What to do. After finding the line with "Task: estimate the PBEsol" in the entries below, retype exactly each line from there through the line with "Answer: lowest ω_opt(Γ)", including that final line.

Supplied data.

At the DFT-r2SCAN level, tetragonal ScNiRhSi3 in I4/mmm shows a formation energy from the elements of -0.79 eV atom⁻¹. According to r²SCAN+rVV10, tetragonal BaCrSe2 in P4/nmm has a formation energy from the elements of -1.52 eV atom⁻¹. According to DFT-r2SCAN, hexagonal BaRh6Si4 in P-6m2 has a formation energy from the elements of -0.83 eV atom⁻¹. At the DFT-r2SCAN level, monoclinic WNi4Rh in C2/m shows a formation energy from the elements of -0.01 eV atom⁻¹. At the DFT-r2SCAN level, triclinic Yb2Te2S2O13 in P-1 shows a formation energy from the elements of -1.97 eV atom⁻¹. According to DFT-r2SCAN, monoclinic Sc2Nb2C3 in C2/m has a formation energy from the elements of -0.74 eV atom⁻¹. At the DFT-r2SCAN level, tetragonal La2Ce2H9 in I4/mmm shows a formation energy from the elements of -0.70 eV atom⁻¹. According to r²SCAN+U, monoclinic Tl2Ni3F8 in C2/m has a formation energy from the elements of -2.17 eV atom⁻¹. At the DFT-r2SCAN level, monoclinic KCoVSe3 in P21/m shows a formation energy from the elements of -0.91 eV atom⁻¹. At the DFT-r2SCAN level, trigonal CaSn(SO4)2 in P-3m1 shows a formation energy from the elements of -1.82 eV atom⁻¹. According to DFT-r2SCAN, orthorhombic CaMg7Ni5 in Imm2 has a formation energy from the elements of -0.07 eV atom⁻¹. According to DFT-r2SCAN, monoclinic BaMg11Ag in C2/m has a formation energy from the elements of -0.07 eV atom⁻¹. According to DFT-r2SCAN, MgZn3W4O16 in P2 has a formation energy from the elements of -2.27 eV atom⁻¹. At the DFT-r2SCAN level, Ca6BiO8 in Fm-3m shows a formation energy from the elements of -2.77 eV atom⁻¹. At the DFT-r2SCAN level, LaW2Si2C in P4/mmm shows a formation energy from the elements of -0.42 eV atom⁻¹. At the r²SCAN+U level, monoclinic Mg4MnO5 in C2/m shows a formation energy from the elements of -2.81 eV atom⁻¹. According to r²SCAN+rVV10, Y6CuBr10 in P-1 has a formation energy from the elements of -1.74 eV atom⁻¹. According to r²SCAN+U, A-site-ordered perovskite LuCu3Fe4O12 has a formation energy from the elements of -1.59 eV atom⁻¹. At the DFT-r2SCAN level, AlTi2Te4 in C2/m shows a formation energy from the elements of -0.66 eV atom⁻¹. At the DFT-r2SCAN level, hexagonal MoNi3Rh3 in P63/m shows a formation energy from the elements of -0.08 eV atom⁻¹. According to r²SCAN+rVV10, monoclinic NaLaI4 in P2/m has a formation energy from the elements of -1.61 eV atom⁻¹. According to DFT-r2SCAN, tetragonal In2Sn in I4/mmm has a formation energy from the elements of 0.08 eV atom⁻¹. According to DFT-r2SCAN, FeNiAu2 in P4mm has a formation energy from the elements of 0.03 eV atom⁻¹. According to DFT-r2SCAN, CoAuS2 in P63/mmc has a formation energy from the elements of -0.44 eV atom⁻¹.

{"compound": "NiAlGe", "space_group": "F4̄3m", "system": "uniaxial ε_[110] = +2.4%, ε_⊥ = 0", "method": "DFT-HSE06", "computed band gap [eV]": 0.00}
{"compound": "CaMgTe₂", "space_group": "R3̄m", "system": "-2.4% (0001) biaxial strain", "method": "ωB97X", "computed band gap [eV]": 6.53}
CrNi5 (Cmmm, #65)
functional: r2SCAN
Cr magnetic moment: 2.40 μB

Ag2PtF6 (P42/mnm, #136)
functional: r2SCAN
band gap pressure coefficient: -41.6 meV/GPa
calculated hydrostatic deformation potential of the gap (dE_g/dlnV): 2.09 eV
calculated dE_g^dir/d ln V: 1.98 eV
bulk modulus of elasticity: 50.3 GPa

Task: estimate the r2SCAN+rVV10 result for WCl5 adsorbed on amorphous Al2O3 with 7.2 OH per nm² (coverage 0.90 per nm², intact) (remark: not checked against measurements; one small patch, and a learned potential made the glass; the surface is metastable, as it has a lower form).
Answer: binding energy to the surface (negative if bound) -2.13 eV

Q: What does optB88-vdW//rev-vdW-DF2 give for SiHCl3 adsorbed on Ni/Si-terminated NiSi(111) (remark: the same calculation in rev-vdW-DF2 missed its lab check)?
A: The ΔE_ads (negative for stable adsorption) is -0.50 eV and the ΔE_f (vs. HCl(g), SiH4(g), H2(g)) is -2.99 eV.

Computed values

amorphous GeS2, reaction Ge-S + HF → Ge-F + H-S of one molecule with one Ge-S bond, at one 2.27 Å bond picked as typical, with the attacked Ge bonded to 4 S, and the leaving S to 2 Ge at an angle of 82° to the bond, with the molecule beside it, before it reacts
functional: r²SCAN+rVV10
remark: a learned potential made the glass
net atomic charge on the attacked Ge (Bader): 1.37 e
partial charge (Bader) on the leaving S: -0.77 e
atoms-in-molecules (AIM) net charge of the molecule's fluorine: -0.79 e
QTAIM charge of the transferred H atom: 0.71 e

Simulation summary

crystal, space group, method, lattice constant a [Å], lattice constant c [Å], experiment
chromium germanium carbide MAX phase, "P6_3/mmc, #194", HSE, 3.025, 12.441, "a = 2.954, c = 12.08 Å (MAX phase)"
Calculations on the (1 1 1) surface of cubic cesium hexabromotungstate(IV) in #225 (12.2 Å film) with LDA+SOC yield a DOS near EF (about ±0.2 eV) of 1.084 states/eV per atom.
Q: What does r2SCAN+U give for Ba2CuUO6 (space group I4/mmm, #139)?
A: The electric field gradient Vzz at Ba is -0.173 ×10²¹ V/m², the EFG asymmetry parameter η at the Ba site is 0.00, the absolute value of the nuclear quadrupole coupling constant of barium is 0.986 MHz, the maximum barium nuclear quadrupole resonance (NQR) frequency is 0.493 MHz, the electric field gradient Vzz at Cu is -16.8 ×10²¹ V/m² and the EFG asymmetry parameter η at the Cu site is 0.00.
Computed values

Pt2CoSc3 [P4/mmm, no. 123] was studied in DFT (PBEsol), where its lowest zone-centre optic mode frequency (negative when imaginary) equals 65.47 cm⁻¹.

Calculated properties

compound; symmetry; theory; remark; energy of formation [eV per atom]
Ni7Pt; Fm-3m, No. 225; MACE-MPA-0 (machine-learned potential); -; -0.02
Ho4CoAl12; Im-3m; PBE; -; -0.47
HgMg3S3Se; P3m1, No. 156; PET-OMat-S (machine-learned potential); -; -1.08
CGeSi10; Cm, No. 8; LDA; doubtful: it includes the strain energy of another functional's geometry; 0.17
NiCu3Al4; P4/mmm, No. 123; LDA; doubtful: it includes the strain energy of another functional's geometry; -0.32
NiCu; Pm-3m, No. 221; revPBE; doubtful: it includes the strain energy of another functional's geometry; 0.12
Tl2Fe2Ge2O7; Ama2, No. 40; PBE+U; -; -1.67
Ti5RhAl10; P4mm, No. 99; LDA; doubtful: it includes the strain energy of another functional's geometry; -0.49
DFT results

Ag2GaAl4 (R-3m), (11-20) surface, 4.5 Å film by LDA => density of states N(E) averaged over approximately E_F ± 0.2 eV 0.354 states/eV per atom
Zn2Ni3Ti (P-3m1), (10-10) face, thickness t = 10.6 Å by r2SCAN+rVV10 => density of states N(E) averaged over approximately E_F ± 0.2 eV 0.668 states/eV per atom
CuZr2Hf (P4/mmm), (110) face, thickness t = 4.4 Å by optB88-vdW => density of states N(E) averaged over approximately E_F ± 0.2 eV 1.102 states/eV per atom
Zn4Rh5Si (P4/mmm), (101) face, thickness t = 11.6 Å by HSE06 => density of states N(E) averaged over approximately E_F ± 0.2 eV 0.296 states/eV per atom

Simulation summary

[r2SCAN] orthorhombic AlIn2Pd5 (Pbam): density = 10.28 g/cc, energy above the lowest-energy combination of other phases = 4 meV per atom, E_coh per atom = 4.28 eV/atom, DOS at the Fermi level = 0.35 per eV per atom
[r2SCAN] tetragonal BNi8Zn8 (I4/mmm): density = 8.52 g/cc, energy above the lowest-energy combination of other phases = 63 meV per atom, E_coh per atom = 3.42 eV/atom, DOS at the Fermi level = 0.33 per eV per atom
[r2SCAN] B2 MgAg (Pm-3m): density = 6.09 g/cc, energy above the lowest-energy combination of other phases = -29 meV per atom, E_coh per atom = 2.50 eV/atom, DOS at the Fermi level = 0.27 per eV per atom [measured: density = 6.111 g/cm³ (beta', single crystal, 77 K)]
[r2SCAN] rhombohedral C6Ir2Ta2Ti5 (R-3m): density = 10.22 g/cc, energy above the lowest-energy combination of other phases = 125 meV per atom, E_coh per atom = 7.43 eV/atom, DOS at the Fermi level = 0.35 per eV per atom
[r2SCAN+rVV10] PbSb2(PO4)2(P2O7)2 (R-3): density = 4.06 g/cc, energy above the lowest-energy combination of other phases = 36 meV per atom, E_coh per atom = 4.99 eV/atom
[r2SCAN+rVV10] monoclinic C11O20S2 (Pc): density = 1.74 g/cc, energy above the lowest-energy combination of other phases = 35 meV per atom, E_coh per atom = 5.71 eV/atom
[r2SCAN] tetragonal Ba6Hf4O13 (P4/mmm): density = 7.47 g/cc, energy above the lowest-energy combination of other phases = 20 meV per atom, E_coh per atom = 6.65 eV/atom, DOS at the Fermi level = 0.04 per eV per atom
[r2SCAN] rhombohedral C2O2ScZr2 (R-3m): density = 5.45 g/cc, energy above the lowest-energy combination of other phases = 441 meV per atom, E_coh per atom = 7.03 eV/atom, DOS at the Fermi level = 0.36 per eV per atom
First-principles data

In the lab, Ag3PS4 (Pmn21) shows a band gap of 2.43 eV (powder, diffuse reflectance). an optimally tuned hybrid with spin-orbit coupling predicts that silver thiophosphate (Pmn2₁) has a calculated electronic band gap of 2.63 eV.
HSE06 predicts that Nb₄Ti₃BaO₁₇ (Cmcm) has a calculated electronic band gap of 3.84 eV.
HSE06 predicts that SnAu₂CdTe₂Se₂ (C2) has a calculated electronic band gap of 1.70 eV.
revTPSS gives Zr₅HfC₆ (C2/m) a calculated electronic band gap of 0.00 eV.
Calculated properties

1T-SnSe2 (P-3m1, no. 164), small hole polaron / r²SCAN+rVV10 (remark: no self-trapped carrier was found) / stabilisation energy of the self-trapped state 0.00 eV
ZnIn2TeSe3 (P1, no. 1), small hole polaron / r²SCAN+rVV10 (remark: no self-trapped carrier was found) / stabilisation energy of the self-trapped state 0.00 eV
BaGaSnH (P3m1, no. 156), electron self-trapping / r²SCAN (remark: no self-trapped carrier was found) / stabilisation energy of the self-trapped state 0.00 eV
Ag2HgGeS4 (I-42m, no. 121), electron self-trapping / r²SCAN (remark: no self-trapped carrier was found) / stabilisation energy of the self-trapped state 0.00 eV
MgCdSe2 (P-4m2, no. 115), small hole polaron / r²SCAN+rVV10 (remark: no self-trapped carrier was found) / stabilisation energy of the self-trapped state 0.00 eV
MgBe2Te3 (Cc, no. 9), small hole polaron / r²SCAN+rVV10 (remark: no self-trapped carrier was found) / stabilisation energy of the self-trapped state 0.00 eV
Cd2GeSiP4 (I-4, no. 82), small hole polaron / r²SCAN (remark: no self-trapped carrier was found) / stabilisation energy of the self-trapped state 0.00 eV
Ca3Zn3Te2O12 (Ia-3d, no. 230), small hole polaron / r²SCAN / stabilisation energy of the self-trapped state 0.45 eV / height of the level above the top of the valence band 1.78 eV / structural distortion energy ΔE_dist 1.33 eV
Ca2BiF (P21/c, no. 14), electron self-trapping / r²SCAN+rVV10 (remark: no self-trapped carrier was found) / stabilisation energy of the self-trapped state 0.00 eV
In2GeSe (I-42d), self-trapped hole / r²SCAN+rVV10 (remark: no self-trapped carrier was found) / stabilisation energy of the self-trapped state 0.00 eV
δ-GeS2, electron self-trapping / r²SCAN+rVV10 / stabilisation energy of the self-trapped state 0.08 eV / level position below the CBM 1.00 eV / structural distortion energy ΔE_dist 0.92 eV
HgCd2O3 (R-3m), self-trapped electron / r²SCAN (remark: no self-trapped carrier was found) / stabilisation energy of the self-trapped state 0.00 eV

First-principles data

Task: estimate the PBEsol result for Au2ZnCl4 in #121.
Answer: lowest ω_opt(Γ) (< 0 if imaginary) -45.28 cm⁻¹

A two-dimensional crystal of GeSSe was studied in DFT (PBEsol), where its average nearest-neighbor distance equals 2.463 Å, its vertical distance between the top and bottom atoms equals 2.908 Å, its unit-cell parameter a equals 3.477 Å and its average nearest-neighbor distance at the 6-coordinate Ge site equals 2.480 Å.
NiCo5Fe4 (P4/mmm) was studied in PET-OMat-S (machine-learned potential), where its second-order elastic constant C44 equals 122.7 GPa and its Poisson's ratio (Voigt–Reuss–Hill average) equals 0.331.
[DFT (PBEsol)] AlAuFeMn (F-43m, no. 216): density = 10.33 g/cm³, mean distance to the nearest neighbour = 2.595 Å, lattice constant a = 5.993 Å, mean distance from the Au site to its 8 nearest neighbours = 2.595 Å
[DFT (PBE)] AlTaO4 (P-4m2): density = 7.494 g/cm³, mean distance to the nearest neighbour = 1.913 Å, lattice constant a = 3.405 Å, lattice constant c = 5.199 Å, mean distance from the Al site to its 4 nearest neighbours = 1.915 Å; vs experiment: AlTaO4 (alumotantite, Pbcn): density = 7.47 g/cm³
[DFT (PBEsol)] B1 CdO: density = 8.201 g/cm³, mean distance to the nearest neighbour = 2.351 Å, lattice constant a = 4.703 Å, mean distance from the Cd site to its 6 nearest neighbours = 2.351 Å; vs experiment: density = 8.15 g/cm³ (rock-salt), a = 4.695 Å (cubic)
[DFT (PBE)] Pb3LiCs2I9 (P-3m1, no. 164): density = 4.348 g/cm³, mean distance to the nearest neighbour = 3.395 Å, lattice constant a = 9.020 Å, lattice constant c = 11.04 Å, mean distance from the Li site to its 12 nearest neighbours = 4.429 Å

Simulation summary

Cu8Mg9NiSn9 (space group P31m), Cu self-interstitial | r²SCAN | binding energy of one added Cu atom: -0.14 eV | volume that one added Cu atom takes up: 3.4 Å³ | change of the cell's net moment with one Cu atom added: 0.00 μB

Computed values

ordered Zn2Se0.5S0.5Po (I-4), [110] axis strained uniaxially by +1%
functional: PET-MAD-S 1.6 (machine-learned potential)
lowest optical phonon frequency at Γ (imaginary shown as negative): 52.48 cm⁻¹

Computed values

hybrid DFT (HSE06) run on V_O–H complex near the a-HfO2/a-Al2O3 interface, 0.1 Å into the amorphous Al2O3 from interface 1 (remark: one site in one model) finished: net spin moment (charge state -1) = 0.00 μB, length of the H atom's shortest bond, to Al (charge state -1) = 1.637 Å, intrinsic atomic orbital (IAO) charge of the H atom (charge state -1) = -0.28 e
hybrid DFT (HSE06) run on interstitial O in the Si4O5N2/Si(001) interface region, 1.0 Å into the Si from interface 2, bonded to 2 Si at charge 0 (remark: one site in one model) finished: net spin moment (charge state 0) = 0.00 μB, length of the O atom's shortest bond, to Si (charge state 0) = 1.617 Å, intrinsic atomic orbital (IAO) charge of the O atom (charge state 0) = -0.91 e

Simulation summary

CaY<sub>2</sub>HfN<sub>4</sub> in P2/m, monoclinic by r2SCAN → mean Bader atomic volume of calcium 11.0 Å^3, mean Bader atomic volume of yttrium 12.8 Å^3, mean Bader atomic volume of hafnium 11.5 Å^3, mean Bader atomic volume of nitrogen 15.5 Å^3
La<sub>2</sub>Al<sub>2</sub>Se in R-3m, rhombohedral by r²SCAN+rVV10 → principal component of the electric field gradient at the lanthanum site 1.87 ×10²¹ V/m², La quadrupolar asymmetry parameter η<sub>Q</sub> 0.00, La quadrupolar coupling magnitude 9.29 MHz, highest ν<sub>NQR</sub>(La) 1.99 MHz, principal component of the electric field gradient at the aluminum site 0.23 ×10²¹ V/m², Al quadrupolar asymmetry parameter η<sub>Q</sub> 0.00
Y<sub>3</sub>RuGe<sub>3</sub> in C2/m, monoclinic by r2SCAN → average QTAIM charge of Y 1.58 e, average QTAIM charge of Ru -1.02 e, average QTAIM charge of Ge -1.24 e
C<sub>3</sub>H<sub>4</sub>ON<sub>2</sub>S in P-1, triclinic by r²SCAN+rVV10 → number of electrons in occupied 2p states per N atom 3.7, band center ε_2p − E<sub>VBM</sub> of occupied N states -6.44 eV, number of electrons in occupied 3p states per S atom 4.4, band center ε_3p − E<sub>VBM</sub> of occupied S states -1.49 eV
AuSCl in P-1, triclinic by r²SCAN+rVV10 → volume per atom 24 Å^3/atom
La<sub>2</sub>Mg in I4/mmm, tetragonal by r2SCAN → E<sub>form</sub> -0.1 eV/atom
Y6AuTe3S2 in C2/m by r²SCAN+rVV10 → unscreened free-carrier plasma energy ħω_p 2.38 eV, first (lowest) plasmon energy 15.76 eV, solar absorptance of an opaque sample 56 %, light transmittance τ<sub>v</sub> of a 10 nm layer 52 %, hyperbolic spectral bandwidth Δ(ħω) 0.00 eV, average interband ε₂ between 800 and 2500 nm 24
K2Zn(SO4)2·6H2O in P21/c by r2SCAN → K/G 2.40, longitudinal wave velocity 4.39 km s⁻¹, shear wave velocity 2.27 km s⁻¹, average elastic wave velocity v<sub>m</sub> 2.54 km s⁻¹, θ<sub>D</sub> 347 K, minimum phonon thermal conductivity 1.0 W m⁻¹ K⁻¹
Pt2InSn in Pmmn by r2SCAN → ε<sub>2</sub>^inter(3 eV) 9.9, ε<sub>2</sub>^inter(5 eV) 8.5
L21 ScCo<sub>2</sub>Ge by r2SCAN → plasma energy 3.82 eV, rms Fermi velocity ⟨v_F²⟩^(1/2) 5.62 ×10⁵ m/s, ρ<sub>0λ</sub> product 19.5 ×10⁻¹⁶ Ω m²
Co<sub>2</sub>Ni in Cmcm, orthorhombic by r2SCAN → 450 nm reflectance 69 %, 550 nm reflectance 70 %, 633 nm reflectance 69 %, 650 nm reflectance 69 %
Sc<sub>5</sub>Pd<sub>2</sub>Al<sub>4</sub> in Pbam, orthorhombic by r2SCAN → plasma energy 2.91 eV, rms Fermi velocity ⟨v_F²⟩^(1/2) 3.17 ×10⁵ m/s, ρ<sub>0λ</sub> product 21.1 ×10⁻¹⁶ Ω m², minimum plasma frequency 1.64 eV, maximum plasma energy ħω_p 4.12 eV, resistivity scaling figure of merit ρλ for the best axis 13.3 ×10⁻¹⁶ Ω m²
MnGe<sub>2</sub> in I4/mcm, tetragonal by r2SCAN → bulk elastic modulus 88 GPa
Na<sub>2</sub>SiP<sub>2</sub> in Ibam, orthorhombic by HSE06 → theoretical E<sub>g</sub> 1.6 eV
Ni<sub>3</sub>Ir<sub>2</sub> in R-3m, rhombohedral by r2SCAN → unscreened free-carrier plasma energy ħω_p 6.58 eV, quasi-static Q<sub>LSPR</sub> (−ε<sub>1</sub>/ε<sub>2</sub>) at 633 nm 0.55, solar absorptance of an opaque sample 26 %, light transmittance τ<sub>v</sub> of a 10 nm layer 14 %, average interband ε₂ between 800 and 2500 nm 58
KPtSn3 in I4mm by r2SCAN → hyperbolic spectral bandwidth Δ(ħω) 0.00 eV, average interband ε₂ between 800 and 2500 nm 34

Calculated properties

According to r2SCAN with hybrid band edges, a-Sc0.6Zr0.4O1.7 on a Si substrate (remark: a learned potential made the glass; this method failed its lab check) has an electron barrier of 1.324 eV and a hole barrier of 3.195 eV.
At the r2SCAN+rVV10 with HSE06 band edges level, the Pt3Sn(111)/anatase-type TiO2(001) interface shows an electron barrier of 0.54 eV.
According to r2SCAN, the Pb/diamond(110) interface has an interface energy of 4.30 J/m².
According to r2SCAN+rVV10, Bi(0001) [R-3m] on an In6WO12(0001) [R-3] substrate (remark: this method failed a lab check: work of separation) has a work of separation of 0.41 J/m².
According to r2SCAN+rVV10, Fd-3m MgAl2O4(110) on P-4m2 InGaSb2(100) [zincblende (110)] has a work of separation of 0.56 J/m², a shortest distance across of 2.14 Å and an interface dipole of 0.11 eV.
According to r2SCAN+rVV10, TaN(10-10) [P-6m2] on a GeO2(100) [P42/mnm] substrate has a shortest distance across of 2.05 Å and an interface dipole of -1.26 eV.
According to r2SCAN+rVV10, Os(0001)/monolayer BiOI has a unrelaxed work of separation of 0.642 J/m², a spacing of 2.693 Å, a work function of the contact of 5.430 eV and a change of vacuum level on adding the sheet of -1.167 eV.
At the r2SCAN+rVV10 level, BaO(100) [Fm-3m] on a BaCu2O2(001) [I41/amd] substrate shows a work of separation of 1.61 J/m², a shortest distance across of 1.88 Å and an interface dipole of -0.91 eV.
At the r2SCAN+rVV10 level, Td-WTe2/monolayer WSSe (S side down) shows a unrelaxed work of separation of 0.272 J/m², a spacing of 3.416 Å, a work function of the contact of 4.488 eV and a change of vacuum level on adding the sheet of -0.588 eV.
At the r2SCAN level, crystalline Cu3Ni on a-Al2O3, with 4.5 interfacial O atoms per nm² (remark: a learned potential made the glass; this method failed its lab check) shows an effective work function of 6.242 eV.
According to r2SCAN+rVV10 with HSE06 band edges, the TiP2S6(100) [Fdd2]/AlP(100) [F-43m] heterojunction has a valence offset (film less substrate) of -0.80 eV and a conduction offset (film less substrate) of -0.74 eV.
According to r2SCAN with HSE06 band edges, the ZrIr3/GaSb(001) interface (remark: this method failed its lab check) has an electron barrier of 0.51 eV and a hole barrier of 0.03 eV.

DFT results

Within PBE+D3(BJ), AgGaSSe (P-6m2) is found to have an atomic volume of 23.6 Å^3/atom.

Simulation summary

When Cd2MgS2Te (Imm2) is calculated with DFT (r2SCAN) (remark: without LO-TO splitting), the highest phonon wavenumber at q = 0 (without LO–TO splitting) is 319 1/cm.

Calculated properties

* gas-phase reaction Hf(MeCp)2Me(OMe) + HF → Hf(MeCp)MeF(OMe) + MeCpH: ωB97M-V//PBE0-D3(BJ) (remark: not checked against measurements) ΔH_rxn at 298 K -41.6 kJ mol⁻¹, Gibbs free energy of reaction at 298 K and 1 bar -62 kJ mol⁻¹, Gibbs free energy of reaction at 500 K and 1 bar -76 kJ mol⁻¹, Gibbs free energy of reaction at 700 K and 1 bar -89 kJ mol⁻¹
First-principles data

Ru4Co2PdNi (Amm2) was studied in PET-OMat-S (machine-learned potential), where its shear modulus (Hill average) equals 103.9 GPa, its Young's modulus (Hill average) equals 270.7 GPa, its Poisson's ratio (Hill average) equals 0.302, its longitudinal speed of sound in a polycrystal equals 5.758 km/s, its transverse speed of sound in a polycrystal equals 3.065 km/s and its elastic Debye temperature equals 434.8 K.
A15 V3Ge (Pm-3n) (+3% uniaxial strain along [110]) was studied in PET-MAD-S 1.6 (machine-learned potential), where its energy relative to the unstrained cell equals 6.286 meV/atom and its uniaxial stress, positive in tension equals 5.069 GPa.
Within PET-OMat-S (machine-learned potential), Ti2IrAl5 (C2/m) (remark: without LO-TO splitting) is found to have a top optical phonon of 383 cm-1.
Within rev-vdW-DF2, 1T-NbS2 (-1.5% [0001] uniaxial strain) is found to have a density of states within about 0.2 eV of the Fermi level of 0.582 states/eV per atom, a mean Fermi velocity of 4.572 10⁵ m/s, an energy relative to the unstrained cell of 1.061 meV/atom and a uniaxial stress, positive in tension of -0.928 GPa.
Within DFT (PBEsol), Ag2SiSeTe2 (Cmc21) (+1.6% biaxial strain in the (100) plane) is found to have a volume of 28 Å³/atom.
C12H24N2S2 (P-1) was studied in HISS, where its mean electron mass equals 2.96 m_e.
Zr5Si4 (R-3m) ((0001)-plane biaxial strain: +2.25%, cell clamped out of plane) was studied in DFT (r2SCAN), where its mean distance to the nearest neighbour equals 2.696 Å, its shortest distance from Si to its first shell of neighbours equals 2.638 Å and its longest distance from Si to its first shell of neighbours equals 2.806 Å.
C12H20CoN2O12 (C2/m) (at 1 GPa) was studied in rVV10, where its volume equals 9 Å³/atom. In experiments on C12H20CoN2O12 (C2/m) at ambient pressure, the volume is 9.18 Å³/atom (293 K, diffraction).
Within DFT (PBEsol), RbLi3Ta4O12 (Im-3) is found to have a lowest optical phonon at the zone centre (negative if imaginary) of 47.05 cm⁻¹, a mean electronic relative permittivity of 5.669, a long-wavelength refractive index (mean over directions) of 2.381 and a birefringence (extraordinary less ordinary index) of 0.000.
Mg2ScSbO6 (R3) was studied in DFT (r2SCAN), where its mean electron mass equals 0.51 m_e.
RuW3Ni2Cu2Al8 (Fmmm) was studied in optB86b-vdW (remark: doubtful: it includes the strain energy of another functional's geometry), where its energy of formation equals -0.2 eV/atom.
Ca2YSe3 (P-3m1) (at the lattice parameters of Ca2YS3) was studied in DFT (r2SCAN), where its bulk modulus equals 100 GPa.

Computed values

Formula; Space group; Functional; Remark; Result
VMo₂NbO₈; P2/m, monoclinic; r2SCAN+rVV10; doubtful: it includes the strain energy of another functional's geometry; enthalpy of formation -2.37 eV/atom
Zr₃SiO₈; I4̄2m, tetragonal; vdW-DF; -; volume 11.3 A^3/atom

Solution.
Task: estimate the PBEsol result for Au2ZnCl4 in #121.
Answer: lowest ω_opt(Γ) (< 0 if imaginary) -45.28 cm⁻¹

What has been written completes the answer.